Left: Claremont Kirton (left), Department
of Economics, UWI Mona, greets Merle Collins, of the University of Maryland, after her presentation on the Grenada Revolution in poetry and prose fiction at the Social Sciences Lecture Theatre, UWI, Mona in St. Andrew last Saturday. The
occation was the 5th annual 'Caribbean Reasonings' conference on the life and times of Richard Hart. - NORMAN GRINDLEY/DEPUTY CHIEF PHOTOGRAPHER.   Right: Richard Hart
DESPITE THROWING him out of the People's National Party (PNP)
for being a communist and
restricting his travel movements, founding member of the party, Richard Hart
is still forgiving of former Premier Norman Washington Manley.
Mr. Hart, who helped Mr. Manley found the PNP in 1938, was inducted into the Centre for Caribbean Thought on Saturday night at the end of a three-day celebration of his life and work, held at the University of the West Indies (UWI) Mona. He credited Mr. Manley with being a flexible politician who had to be pragmatic in his demands for independence during the Cold War which led to Mr. Hart's expulsion in 1952.
ANTI-COMMUNIST
"How could he make safe that the British and American weren't turned against the PNPs demands for self-governance?" said Mr. Hart at the event. "He had to be anti-communist."
Mr. Hart who is happy to be described as a 'flexible Marxist', said that the PNP was always a broad church with the left becoming expendable at that time. He expressed gratitude to Mr.
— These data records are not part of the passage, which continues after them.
UCoP2 (space group P4/nmm), +3% uniaxial strain along [001], other dimensions held; DFT-PBEsol; net moment 0.53 μB per atom
Ni-Cu-In compound Ni<sub>3</sub>CuIn<sub>2</sub> (space group P3m1), keeping the Au<sub>3</sub>CuIn<sub>2</sub> lattice; HISS (remark: doubtful: a control may not isolate what it is meant to, or may not be quite as described); net moment 0.22 μB per atom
Calculated properties

When N2VW [No. 44] (+1.6% uniaxial strain along [001]) is calculated with DFT (PBE), the V/N is 9.6 Å3/atom.
We ran DFT (PBE) on Cr2P4Si [No. 62] and found that its V/N is 13.3 Å3/atom.
We ran vdW-DF-cx on ordered Hf0.5Zr1.5Cu [No. 10] and found that its V/N is 18.6 Å3/atom.
When L12 AuCu3 (at 4 GPa) is calculated with r2SCAN meta-GGA, the V/N is 12.8 Å3/atom. When AuCu3 (Pm-3m) at ambient pressure is measured, the volume is 13.08 Å³/atom (diffraction).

First-principles data

With HSE06 on r2SCAN geometries, we obtain for an O atom (bonded to 3 In and 1 Ga; 3.57 Å from the defect) at interstitial H (charge -1; as a hydroxyl; nearest metals Ga at 2.5 Å, In at 2.6 Å, In at 2.8 Å, In at 2.8 Å and In at 3.1 Å) in a-InGaZnO₄ (low density, 5.24 g/cc) (remark: such values missed their lab check; a learned potential made the glass; metals trap two of the electrons, and in HSE06 such forms are almost never as stable as charge +1) a ¹⁷O C_Q of 2.62 MHz.
With HSE06 on r2SCAN geometries, we obtain for an O atom (bonded to 1 In, 2 Ga and 1 Zn; 2.63 Å from the defect) at an O vacancy (charge 0; the missing O was bonded to 1 In and 2 Ga; nearest metals Ga at 1.6 Å, Ga at 1.7 Å, In at 2.0 Å, Ga at 3.0 Å and Ga at 3.3 Å) in amorphous phase of In-Ga-Zn-O with 1:4:1 cation stoichiometry (remark: such values missed their lab check; a learned potential made the glass) a ¹⁷O C_Q of -2.87 MHz.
DFT results

| formula | symmetry | case | theory | remark | result | measured |
|---|---|---|---|---|---|---|
| ordered Ge0.25Si0.75 | R3m | +2.4% (0001) biaxial strain | GFN1-xTB (tight binding) | - | volume 23.3 Å³/atom | - |
| Zn4GeSi3N8 | P-4 | -0.8% (110) biaxial strain | DFT-LDA | doubtful | hole mass (harmonic mean over directions) 0.744 m_e | - |
| La4Al3FeO12 | Im-3m | - | DFT (PBE) | doubtful | net moment 0.05 μB/atom | - |
| YRuBi | F-43m | - | vdW-DF2 | - | lowest optical phonon at the zone centre (negative if imaginary) 91.91 cm⁻¹ | - |
| rutile GeO2 | P42/mnm | +6.75% shear strain between [100] and [001] | GW (G0W0 from PBEsol) | - | calculated band gap 3.64 eV | unstrained GeO2 (rutile, P42/mnm): band gap = 4.6 eV (single crystal, spectroscopic ellipsometry) |
| ZrS2 | - | isolated sheet | HSE06 hybrid DFT | - | calculated band gap 1.85 eV | - |
| K5RbS6 | Amm2 | - | DFT (PBE) | without LO-TO splitting | top optical phonon 460 cm-1 | - |
| CoRhF5 | C2/c | - | PBE+U | - | energy of formation -2.02 eV/atom | - |
| Sr3Sb4 | Fdd2 | - | DFT (PBEsol) | - | volume 33.6 Å³/atom | - |
| VAl3N | Pm-3m | - | LAK | - | net moment 0.20 μB/atom | - |
| TlGaSeTe | P6_3mc | - | optB88-vdW | doubtful: it includes the strain energy of another functional's geometry | energy of formation -0.21 eV/atom | - |
| rock-salt AgCl | Fm-3m | - | PBE+D3(BJ) | - | mean electronic relative permittivity 5.262; long-wavelength refractive index (mean over directions) 2.294; birefringence (extraordinary less ordinary index) 0.000 | electronic permittivity = 3.9, refractive index = 2 (infrared) |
DFT results

| formula | symmetry | experiment | method | shear modulus [GPa] | Young's modulus [GPa] |
|---|---|---|---|---|---|
| CsBeVO4 | F-43m, cubic | - | DFT-r2SCAN | 47 | 122 |
| CsRb5BaBi4Zr4O18 | P2/m, monoclinic | - | DFT-r2SCAN | 33 | 83 |
| CoVO3 | P-1, triclinic | - | r2SCAN+U | 76 | 200 |
| Ti2Ir3Al | C2/m, monoclinic | - | DFT-r2SCAN | 109 | 285 |
| Ag2BiNbO6 | R3, rhombohedral | - | DFT-r2SCAN | 16 | 45 |
| rock-salt cadmium sulfide | Fm-3m, cubic | CdS (P63mc): shear modulus = 15 GPa; CdS (hexagonal, P63mc): Young's modulus = 42 GPa (polycrystal, 293 K) | DFT-r2SCAN | 39 | 100 |
| Ge31NbTe8Se24 | R3m, rhombohedral | - | r2SCAN+rVV10 | 24 | 59 |
| RbLa4InTe4 | P2/m | - | r2SCAN+rVV10 | 21 | 53 |
| W2Mn4Si5 | Ibam | - | DFT-r2SCAN | 99 | 251 |
| WCoB | Pnma, orthorhombic | - | DFT-r2SCAN | 215 | 537 |
| LiFeGeO4 | Pnma, orthorhombic | - | r2SCAN+U | 69 | 173 |
| Na12V4O15(O2) | P1 | - | DFT-r2SCAN | 16 | 44 |
| Ni3AuN | Cmcm, orthorhombic | - | DFT-r2SCAN | 59 | 160 |
| La4GeN2 | Cmcm, orthorhombic | - | DFT-r2SCAN | 36 | 94 |
| brucite magnesium hydroxide | - | shear modulus = 33.4 GPa (Brillouin elastic constants) | DFT-r2SCAN | 42 | 99 |
| Pt3Cu2B | Cmcm, orthorhombic | - | r2SCAN+D4 | 58 | 160 |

Manley for at first resisting calls for the expulsion of communists, denying they were a presence in the PNP.
Mr. Hart said that previously, to assuage fears, Mr. Manley had the leadership sign a document saying there were no
communists in the party. A confused Mr. Hart questioned Mr. Manley on his options given that he was an open
communist.
"A communist is a member of a communist party and are you not a member of a communist party?" replied Mr. Manley. Mr. Hart then signed.
However the pressure from the right became too great and after his expulsion as one of the '4Hs' (together with Frank and Ken Hill and Arthur Henry), Mr. Hart formed the People's Freedom Movement (later the Socialist Party of Jamaica) in 1954. That party folded in 1962.
Mr. Hart, 89, now lives in London. Last November, he received the Musgrave Gold Medal from the Institute of Jamaica for his work as an historian; that month he was also given an honorary degree from the UWI.
Mr. Hart has written extensively on slavery, the trade union movement and political issues. His latest book, 'The End of Empire' follows the five years before Independence in 1962.
He was editor of The Mirror newspaper in Guyana for a short time during the mid-1960s, and was an adviser to Grenadian Prime Minister Maurice Bishop, at the time of the United States invasion of that country in 1983.